The line containing "PBEsol run on NbTaAsP(010)" marks the start. Return it and every later line of the listing below exactly, ending with the last one.

==== The input

Calculated properties

HSE06@PBE run on δ-GaSe, two-dimensional (2D) nanosheet, 1 monolayer finished: theoretical smallest direct gap = 2.943 eV [experimental value: GaSe (P63mc): band gap = 3.0 eV (film, 2 layers, 77 K, scanning tunnelling spectroscopy)]
PBEsol run on half-Heusler NiTiSi(110) surface, 7.9 Å thick layer (remark: doubtful: it includes the strain energy of another functional's geometry) finished: surface energy = 2.57 J/m²
PBEsol run on ZrSrO3(100) surface (Pnma, no. 62), 8.7 Å thick layer finished: electron affinity = 2.34 eV
r2SCAN run on Ga3In2As3N2 (C2, no. 5) finished: volume = 19.3 Å³ per atom
PBE run on NiZrSi2(100) surface (Pmn21, no. 31), 7.7 Å thick layer finished: work function = 3.82 eV
PBE+D3(BJ) run on MoWS4 (Pm, no. 6) finished: volume = 17.3 Å³ per atom
rVV10 run on AuSb2GaTe5 (P3m1, no. 156), point defect V(Ga)^{0}, periodic cell with 36 atoms finished: density of states within about 0.4 eV of the Fermi level = 0.505 states/eV per atom
HSE06@PBE run on HgPbS2(11-20) surface (R3m, no. 160), 8.2 Å thick layer finished: theoretical smallest direct gap = 2.366 eV
PBEsol run on NbTaAsP(010) surface (Imm2, no. 44), 5.1 Å thick layer (remark: doubtful: the cell's symmetry or starting geometry may have kept it from a lower structure) finished: surface energy = 2.84 J/m²
WC run on ZrHfO4(100) surface (Pmmn, no. 59), 7.1 Å thick layer finished: theoretical smallest direct gap = 3.586 eV
PBEsol run on NiFe2(010) surface (Immm, no. 71), 6.8 Å thick layer finished: net moment = 2.03 μB per atom
r2SCAN run on tetragonal LaOCl, point defect S(Cl), sublattice concentration 1/16 (remark: doubtful) finished: largest spin moment on one atom = 0.673 μB
RPBE run on Li2FCl (P3m1, no. 156) finished: theoretical band gap = 5.57 eV
PET-OMAD-S (machine-learned potential) run on TaTiCN(11-20) surface (R3m, no. 160), 9.2 Å thick layer finished: surface energy = 3.25 J/m²
HSE06 run on Al5P3N2(11-20) surface (R3m, no. 160), 7.2 Å thick layer finished: ionization potential = 5.93 eV
BLYP+D3 run on InGaSSe, Cd substituting for In in a sheet, 1 in 9 (remark: doubtful) finished: net spin moment of the cell = 0.000 μB, largest spin moment on one atom = 0.000 μB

========

# [Answer area]
PBEsol run on NbTaAsP(010) surface (Imm2, no. 44), 5.1 Å thick layer (remark: doubtful: the cell's symmetry or starting geometry may have kept it from a lower structure) finished: surface energy = 2.84 J/m²
WC run on ZrHfO4(100) surface (Pmmn, no. 59), 7.1 Å thick layer finished: theoretical smallest direct gap = 3.586 eV
PBEsol run on NiFe2(010) surface (Immm, no. 71), 6.8 Å thick layer finished: net moment = 2.03 μB per atom
r2SCAN run on tetragonal LaOCl, point defect S(Cl), sublattice concentration 1/16 (remark: doubtful) finished: largest spin moment on one atom = 0.673 μB
RPBE run on Li2FCl (P3m1, no. 156) finished: theoretical band gap = 5.57 eV
PET-OMAD-S (machine-learned potential) run on TaTiCN(11-20) surface (R3m, no. 160), 9.2 Å thick layer finished: surface energy = 3.25 J/m²
HSE06 run on Al5P3N2(11-20) surface (R3m, no. 160), 7.2 Å thick layer finished: ionization potential = 5.93 eV
BLYP+D3 run on InGaSSe, Cd substituting for In in a sheet, 1 in 9 (remark: doubtful) finished: net spin moment of the cell = 0.000 μB, largest spin moment on one atom = 0.000 μB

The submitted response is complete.